As Palestinian homes get demolished, new Israeli housing units are built
Eyewitnesses said Israeli forces entered the village in the company of soldiers and three bulldozers to carry out 24 demolition orders. The Israeli-controlled Jerusalem Municipality had issued demolition permits earlier this year, warning residents that they would be razed before the end of the year. Residents attempted to stop the orders by blocking the roads leading up to the imperilled homes with their cars.
UN Secretary General Ban Ki-moon yesterday slammed Israel's “punitive demolitions” and deplored the decision of the Jerusalem Municipality to expand the illegal Gilo settlements (in East Jerusalem on the road to Bethlehem) by building 900 more housing units.
Such “settlements are illegal,” a spokesperson for Ban said. They “undermine efforts for peace and cast doubt on the viability of the two-state solution” for Israel and Palestine.
Sprawling illegal Jewish settlements between Jerusalem and Bethlehem are breaking up the contiguity of Palestinian territories, making it hard for a future Palestinian state, and nearly impossible to imagine East Jerusalem as its capital.
Israel occupied East Jerusalem in 1967, eventually annexing it as part of its “eternal and undivided capital”. Most of the international community does not recognise Israel’s action and most foreign embassies are still located in Tel Aviv.
The plan to expand Gilo by an additional 900 housing units will make the entire area Israeli. Currently, about 40,000 Israeli already live there.
Jerusalem Municipal authorities defended their decision, claiming that “construction [is] for Jews, Muslims, and Christians [. . .] without prejudice.”
They also said the municipality was forced to expand eastward following the scrapping of a plan that would have seen West (Jewish) Jerusalem expand on top of natural and planted forests near Ramot. After criticism by environmental groups, that plan was dropped; apparently in favour of a plan to build on Palestinian land instead.
Mr Obama's Middle East envoy, George Mitchell, asked Mr Netanyahu to freeze the Gilo settlement at a meeting in London on Monday. Mr Netanyahu replied that the project did not require government approval and that Gilo was "an integral part of Jerusalem".

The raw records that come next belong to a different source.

DFT results

DFT-HSE06 predicts that a neutral S vacancy defect (VS) (next to 1 Hg and 3 Zn) in Mg2HgZnS4 (P3m1) (32-atom supercell, elemental reference states) (remark: doubtful: it includes the strain energy of another functional's geometry) has an E_f of 2.4 eV.
r²SCAN+SOC gives a neutral Pd-on-La antisite defect (PdLa) in La2RuPd (Fm-3m) (32-atom supercell, elemental reference states) an E_f of 1.9 eV.
DFT (LDA) gives a neutral Al-on-Hf antisite defect (AlHf) in YHfNi2Al4 (Amm2) (32-atom supercell, elemental reference states) (remark: doubtful: it includes the strain energy of another functional's geometry) an E_f of 1.1 eV.
DFT-HSE06 predicts that a neutral Bi-on-Hf antisite defect (BiHf) in HfTiBi (Pnma) (24-atom supercell, elemental reference states) (remark: doubtful: it includes the strain energy of another functional's geometry) has an E_f of 2.3 eV.
PET-MAD-S 1.6 (machine-learned potential) gives a neutral Cu vacancy in Y3Cu2Ga7 (C2/m) (36-atom cell, from the pure elements) an E_f of 0.3 eV.
SevenNet-l3i5 (machine-learned potential) gives a neutral Pt interstitial (Pt_i) in LaPt3Cu2 (P6/mmm) (36-atom supercell, elemental reference states) an E_f of 1.0 eV.
rev-vdW-DF2 predicts that a neutral Kr interstitial defect (Kr_i) in CsPdO6I (P312) (27-atom supercell, elemental reference states) (remark: doubtful: it includes the strain energy of another functional's geometry) has an E_f of 0.9 eV.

The White House was “dismayed” by the decision, according to spokesman Robert Gibbs.
A few months ago, US President Barack Obama had called for a freeze on illegal Israeli settlements as a necessary precondition to restart the peace process with the Palestinians. However, just a few weeks ago, US Secretary of State Hillary Clinton out the demand aside, saying that the dialogue could restart “without any preconditions” (see Joshua Lapide, “Hillary Clinton's visit to Israel triggers the Third Intifada,” in AsiaNews, 2 November 2009).